I have a remote host with a service (it's named -smg) running on it. It is critical to receive alerts wether this service sending some (OUT) messages to another host.
The service has its own log file has to be checked for "OUT:" records every 1 minute.
I've installed check_timed_logs.pl from Nagios site and it works - checks for records every one minute, number of hits (OUT records) for previous minute.
Now I have an idea - let's say check if log file has OUT records for the last 2 minutes. If not - restart smg service on remote host (no notifications yet), check 2 minutes more. If still no OUT records in log file - send notifications for manual intervation.
Now I can see 2 possible ways to do that:
1. make a script running on remote host via cron (for checking status and restarting service, if needed) and use NSCA to send service status to nagios server when manual intervation needed. Nagios will send notifications.

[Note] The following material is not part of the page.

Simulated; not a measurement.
{"formula": "RbTl(SeO4)2", "space_group": "R-3", "property": "Bader charges", "method": {"name": "r²SCAN, with Bader's analysis of the density", "program": "our DFT code", "known_error": "In our tests on over 100 crystals, our DFT code's and VASP's mean charges of an element differed by 0.01 e in the median, and by about 0.3 e at most, in perchlorates, where our DFT code's match a calculation with all the electrons."}, "notes": ["A Bader charge is not an oxidation state: in a salt it's usually smaller, and in an alloy it also counts how the atoms share the space.", "Our own script averages the atoms' charges, and gives any maximum of the density on a bond between two like atoms of a non-metal or metalloid to those atoms.", "The values leave out spin–orbit coupling.", "The remaining notes are on the crystal's structure and ground state.", "The gap in r²SCAN is typically 20 to 30% too narrow, by our tests."], "values": {"mean_charges_e": {"Rb": 0.91, "Tl": 1.82, "Se": 2.95, "O": -1.08}, "mean_basin_volumes_Å3": {"Rb": 27.2, "Tl": 15.3, "Se": 8.6, "O": 16.7}}, "structure": {"cell": {"a": 5.138, "c": 25.677}, "sites": [["Rb", "3a", 0, 0, 0], ["Tl", "3b", 0, 0, 0.5], ["Se", "6c", 0, 0, 0.2408], ["O", "6c", 0, 0, 0.3038], ["O", "18f", -0.0027, 0.3038, 0.2193]], "relaxed_in": "r²SCAN", "starting_structure": "a calculated one from the Alexandria database"}, "ground_state": {"method": "r²SCAN", "program": "our DFT code", "energy_above_hull_meV_per_atom": 0, "magnetic_order": "none"}, "run_times": {"this_property": ["Our DFT code, r²SCAN single point with Bader charges (12 atoms, 242 k-points): 28 s on 4 vCPUs (Intel Xeon)."]}}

2. on nagios server create service definition like this:
Code: Select all
define service{
host_name smg1
service_description check_smg_service_running
check_command check_smg
contact_groups admins
max_check_attempts 4
event_handler restart-smg-service
}
Code: Select all
define command{
command_name restart-smg-service
command_line /path/to/event-handler-script.sh $SERVICESTATE$ $SERVICESTATETYPE$ $SERVICEATTEMPT$ $HOSTADDRESS$ $HOSTDOWNTIME$ $SERVICEDOWNTIME$
}
Code: Select all
sudo /sbin/service smg restart
Actually I have 2 questions: 1. Which way would you recommend me to use?
2. Will 2-nd way work as described or not? will nagios run script on remote host or I have to use nrpe?
Thank you